Start to finish, return the listing exactly as written.

▸ Material provided:
--- START ---

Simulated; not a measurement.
{"formula": "La6Ge2Sb3Te", "space_group": "C2/m", "property": "plasma frequency and Fermi velocity", "method": {"name": "r²SCAN+rVV10", "program": "The DFT code and BoltzTraP2 26.3.1", "known_error": "In our tests on 28 metals, its plasma frequencies missed the measured ones by 13% in the median and were mostly too high, most of all in the magnets Fe and FeSn, at 1.7 and 2.6 times the measured."}, "notes": ["BoltzTraP2 interpolated the bands from 1132 irreducible k-points. The sums over the Fermi surface are at 300 K, without spin–orbit coupling. The plasma frequency is Drude's, unscreened. All electrons are taken to have one mean free path λ, which isn't calculated. Correlations that make electrons heavier are left out."], "structure": {"cell": {"a": 19.819, "b": 4.527, "c": 9.124, "beta": 103.19}, "sites": [["La", "4i", 0.1695, 0, 0.5954], ["La", "4i", 0.1701, 0, 0.077], ["La", "4i", 0.494, 0, 0.2417], ["Ge", "4i", 0.3337, 0, 0.1679], ["Sb", "2a", 0, 0, 0], ["Sb", "4i", 0.3373, 0, 0.6663], ["Te", "2c", 0, 0, 0.5]], "relaxed_in": "r²SCAN+rVV10", "starting_structure": "a calculated one from the Alexandria database"}, "values": {"plasma_frequency_eV": 2.32, "rms_fermi_velocity_1e5_m_per_s": 3.59, "resistivity_times_mean_free_path_1e-16_ohm_m2": 35.2, "lowest_plasma_frequency_eV": 1.89, "highest_plasma_frequency_eV": 2.52, "resistivity_times_mean_free_path_along_best_axis_1e-16_ohm_m2": 31.1, "resistivity_times_mean_free_path_along_worst_axis_1e-16_ohm_m2": 46.4}, "ground_state": {"method": "r²SCAN+rVV10", "program": "dft", "energy_above_hull_meV_per_atom": 61, "magnetic_order": "none"}, "notes_on_the_results": {"notes": ["The plasma frequency is 2.52 eV along b, 2.48 at 4° from c and 1.89 at 4° from the normal to the bc plane, with a root mean square of 2.32. On their own k-mesh, these sums have 0.53 states per eV and atom at the Fermi level.", "The resistivity times λ is 31.1 × 10⁻¹⁶ Ω m² along b, 31.8 at 6° from c and 46.4 at 6° from the normal to the bc plane, with a harmonic mean of 35.2."]}, "run_times": {"this_property": ["r²SCAN+rVV10 single point with band energies, 7 runs (12 atoms, 135 k-points): from 19 s (bands at 58 k-points) to 90 s (bands at 320 k-points) on 16 vCPUs, summing to 5.8 min.", "BoltzTraP2, band interpolation and Boltzmann transport, 4 runs (12 atoms, 6 bands): from 2 s (58 irreducible k-points) to 6 s (1,132 irreducible k-points) on 4 vCPUs (Intel Xeon), summing to 13 s.", "Together these used 94 vCPU-minutes."]}}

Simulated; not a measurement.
{"formula": "CaGa2O4", "space_group": "Pnma", "property": "pair of antisites", "of": {"defect": "Ca and Ga on each other's sites", "ends_as": "another defect, in which an exchanged atom lies far from the site that it was given", "charge": 0}, "method": {"name": "r²SCAN supercell, relaxed in a fixed cell", "program": "dft", "known_error": "It wasn't checked against measurement; in our tests larger cells changed it by up to 0.52 eV, and may change it by more where the two atoms aren't neighbours or leave their sites."}, "notes": ["Two nearby atoms of unlike elements, from among Ca and Ga, were exchanged in a supercell of 112 atoms that repeats every 10.9 Å, and all atoms were relaxed in the fixed cell.", "Only the neutral defect was calculated, though in a crystal with a gap a charged one may cost less.", "An element's sites are numbered in the order in which the structure lists them.", "The remaining notes are on the crystal's structure and ground state.", "A real form can lie above another if it is made at high pressure or temperature. DFT can also misrank two forms, as r²SCAN puts rutile above anatase, and hcp Co above bcc.", "The gap in r²SCAN is typically 20 to 30% too narrow, by our tests."], "structure": {"cell": {"a": 9.115, "b": 2.984, "c": 10.565}, "sites": [["Ca", "4c", 0.2426, 0.25, 0.1547], ["Ga", "4c", 0.0645, 0.25, 0.3885], ["Ga", "4c", 0.0821, 0.25, 0.8959], ["O", "4c", 0.0818, 0.25, 0.5721], ["O", "4c", 0.2958, 0.25, 0.8394], ["O", "4c", 0.3824, 0.25, 0.5222], ["O", "4c", 0.4732, 0.25, 0.2836]], "relaxed_in": "r²SCAN", "starting_structure": "a calculated one from the Materials Project"}, "values": {"energy_to_exchange_two_nearby_atoms_eV": 2.6}, "ground_state": {"method": "r²SCAN", "program": "dft", "energy_above_hull_meV_per_atom": 8, "magnetic_order": "none"}, "notes_on_the_results": {"notes": ["The cheapest pair is Ca–Ga1 (2.97 Å), whose exchange takes 2.60 eV.", "The exchanged Ga ends 1.2 Å from the site that it was given, so the energy is that of what the swap turns into, and not of a plain pair of antisites. The distances that shorten by 0.4 Å or more, to under 3.6 Å, are 2 Ga–O from 2.36 to 1.89 Å, 1 Ga–Ga from 3.10 to 2.57 Å, 1 Ga–O from 3.37 to 2.07 Å, 2 Ga–Ga from 3.64 to 2.83 Å and 1 Ga–O from 3.91 to 3.23 Å. One Ga atom moves by 1.2 Å.", "The crystal's gap in r²SCAN is 4.06 eV, and the swap leaves no level deep in it, and no free electrons or holes. Its filled levels lie up to about 0.2 eV above the valence band.", "A learned potential (PET-OMat) gave DFT its first guesses, and found no other low minimum by pushing the atoms around this pair, leaving aside any in which it goes back. Also relaxed: Ca–Ga1 (2.96 Å), 0.03 eV higher; Ca–Ga2 (3.36 Å), 0.53 eV higher; Ca–Ga2 (3.10 Å), 0.62 eV higher.", "The remaining notes are on the crystal's structure and ground state.", "The crystal lies 8 meV per atom above another structure of this formula, a measured one (COD 2002270) in space group Pna2_1."]}, "run_times": {"this_property": ["The learned potential PET-OMat, relaxations of a supercell with an antisite pair (112 atoms, 4 defect positions): 93 s on 16 vCPUs (AMD EPYC).", "r²SCAN relaxation in a fixed cell, 5 runs (112 atoms, 4 k-points): from 35 s (5 steps) to 58 s (8 steps) on 16 vCPUs (AMD EPYC), summing to 3.7 min.", "r²SCAN single point, 10 runs (112 atoms): from 39 s (4 k-points, spin-polarised) to 66 s (16 k-points) on 16 vCPUs, summing to 8.6 min.", "r²SCAN single point, 2 runs (28 atoms): 14 s (16 k-points) and 24 s (64 k-points) on 4 vCPUs (AMD EPYC).", "Together these used 3.7 vCPU-hours.", "Its runs, timed or not, include those on the perfect crystal."]}}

--- END ---

▸ Answer:
Simulated; not a measurement.
{"formula": "La6Ge2Sb3Te", "space_group": "C2/m", "property": "plasma frequency and Fermi velocity", "method": {"name": "r²SCAN+rVV10", "program": "The DFT code and BoltzTraP2 26.3.1", "known_error": "In our tests on 28 metals, its plasma frequencies missed the measured ones by 13% in the median and were mostly too high, most of all in the magnets Fe and FeSn, at 1.7 and 2.6 times the measured."}, "notes": ["BoltzTraP2 interpolated the bands from 1132 irreducible k-points. The sums over the Fermi surface are at 300 K, without spin–orbit coupling. The plasma frequency is Drude's, unscreened. All electrons are taken to have one mean free path λ, which isn't calculated. Correlations that make electrons heavier are left out."], "structure": {"cell": {"a": 19.819, "b": 4.527, "c": 9.124, "beta": 103.19}, "sites": [["La", "4i", 0.1695, 0, 0.5954], ["La", "4i", 0.1701, 0, 0.077], ["La", "4i", 0.494, 0, 0.2417], ["Ge", "4i", 0.3337, 0, 0.1679], ["Sb", "2a", 0, 0, 0], ["Sb", "4i", 0.3373, 0, 0.6663], ["Te", "2c", 0, 0, 0.5]], "relaxed_in": "r²SCAN+rVV10", "starting_structure": "a calculated one from the Alexandria database"}, "values": {"plasma_frequency_eV": 2.32, "rms_fermi_velocity_1e5_m_per_s": 3.59, "resistivity_times_mean_free_path_1e-16_ohm_m2": 35.2, "lowest_plasma_frequency_eV": 1.89, "highest_plasma_frequency_eV": 2.52, "resistivity_times_mean_free_path_along_best_axis_1e-16_ohm_m2": 31.1, "resistivity_times_mean_free_path_along_worst_axis_1e-16_ohm_m2": 46.4}, "ground_state": {"method": "r²SCAN+rVV10", "program": "dft", "energy_above_hull_meV_per_atom": 61, "magnetic_order": "none"}, "notes_on_the_results": {"notes": ["The plasma frequency is 2.52 eV along b, 2.48 at 4° from c and 1.89 at 4° from the normal to the bc plane, with a root mean square of 2.32. On their own k-mesh, these sums have 0.53 states per eV and atom at the Fermi level.", "The resistivity times λ is 31.1 × 10⁻¹⁶ Ω m² along b, 31.8 at 6° from c and 46.4 at 6° from the normal to the bc plane, with a harmonic mean of 35.2."]}, "run_times": {"this_property": ["r²SCAN+rVV10 single point with band energies, 7 runs (12 atoms, 135 k-points): from 19 s (bands at 58 k-points) to 90 s (bands at 320 k-points) on 16 vCPUs, summing to 5.8 min.", "BoltzTraP2, band interpolation and Boltzmann transport, 4 runs (12 atoms, 6 bands): from 2 s (58 irreducible k-points) to 6 s (1,132 irreducible k-points) on 4 vCPUs (Intel Xeon), summing to 13 s.", "Together these used 94 vCPU-minutes."]}}

Simulated; not a measurement.
{"formula": "CaGa2O4", "space_group": "Pnma", "property": "pair of antisites", "of": {"defect": "Ca and Ga on each other's sites", "ends_as": "another defect, in which an exchanged atom lies far from the site that it was given", "charge": 0}, "method": {"name": "r²SCAN supercell, relaxed in a fixed cell", "program": "dft", "known_error": "It wasn't checked against measurement; in our tests larger cells changed it by up to 0.52 eV, and may change it by more where the two atoms aren't neighbours or leave their sites."}, "notes": ["Two nearby atoms of unlike elements, from among Ca and Ga, were exchanged in a supercell of 112 atoms that repeats every 10.9 Å, and all atoms were relaxed in the fixed cell.", "Only the neutral defect was calculated, though in a crystal with a gap a charged one may cost less.", "An element's sites are numbered in the order in which the structure lists them.", "The remaining notes are on the crystal's structure and ground state.", "A real form can lie above another if it is made at high pressure or temperature. DFT can also misrank two forms, as r²SCAN puts rutile above anatase, and hcp Co above bcc.", "The gap in r²SCAN is typically 20 to 30% too narrow, by our tests."], "structure": {"cell": {"a": 9.115, "b": 2.984, "c": 10.565}, "sites": [["Ca", "4c", 0.2426, 0.25, 0.1547], ["Ga", "4c", 0.0645, 0.25, 0.3885], ["Ga", "4c", 0.0821, 0.25, 0.8959], ["O", "4c", 0.0818, 0.25, 0.5721], ["O", "4c", 0.2958, 0.25, 0.8394], ["O", "4c", 0.3824, 0.25, 0.5222], ["O", "4c", 0.4732, 0.25, 0.2836]], "relaxed_in": "r²SCAN", "starting_structure": "a calculated one from the Materials Project"}, "values": {"energy_to_exchange_two_nearby_atoms_eV": 2.6}, "ground_state": {"method": "r²SCAN", "program": "dft", "energy_above_hull_meV_per_atom": 8, "magnetic_order": "none"}, "notes_on_the_results": {"notes": ["The cheapest pair is Ca–Ga1 (2.97 Å), whose exchange takes 2.60 eV.", "The exchanged Ga ends 1.2 Å from the site that it was given, so the energy is that of what the swap turns into, and not of a plain pair of antisites. The distances that shorten by 0.4 Å or more, to under 3.6 Å, are 2 Ga–O from 2.36 to 1.89 Å, 1 Ga–Ga from 3.10 to 2.57 Å, 1 Ga–O from 3.37 to 2.07 Å, 2 Ga–Ga from 3.64 to 2.83 Å and 1 Ga–O from 3.91 to 3.23 Å. One Ga atom moves by 1.2 Å.", "The crystal's gap in r²SCAN is 4.06 eV, and the swap leaves no level deep in it, and no free electrons or holes. Its filled levels lie up to about 0.2 eV above the valence band.", "A learned potential (PET-OMat) gave DFT its first guesses, and found no other low minimum by pushing the atoms around this pair, leaving aside any in which it goes back. Also relaxed: Ca–Ga1 (2.96 Å), 0.03 eV higher; Ca–Ga2 (3.36 Å), 0.53 eV higher; Ca–Ga2 (3.10 Å), 0.62 eV higher.", "The remaining notes are on the crystal's structure and ground state.", "The crystal lies 8 meV per atom above another structure of this formula, a measured one (COD 2002270) in space group Pna2_1."]}, "run_times": {"this_property": ["The learned potential PET-OMat, relaxations of a supercell with an antisite pair (112 atoms, 4 defect positions): 93 s on 16 vCPUs (AMD EPYC).", "r²SCAN relaxation in a fixed cell, 5 runs (112 atoms, 4 k-points): from 35 s (5 steps) to 58 s (8 steps) on 16 vCPUs (AMD EPYC), summing to 3.7 min.", "r²SCAN single point, 10 runs (112 atoms): from 39 s (4 k-points, spin-polarised) to 66 s (16 k-points) on 16 vCPUs, summing to 8.6 min.", "r²SCAN single point, 2 runs (28 atoms): 14 s (16 k-points) and 24 s (64 k-points) on 4 vCPUs (AMD EPYC).", "Together these used 3.7 vCPU-hours.", "Its runs, timed or not, include those on the perfect crystal."]}}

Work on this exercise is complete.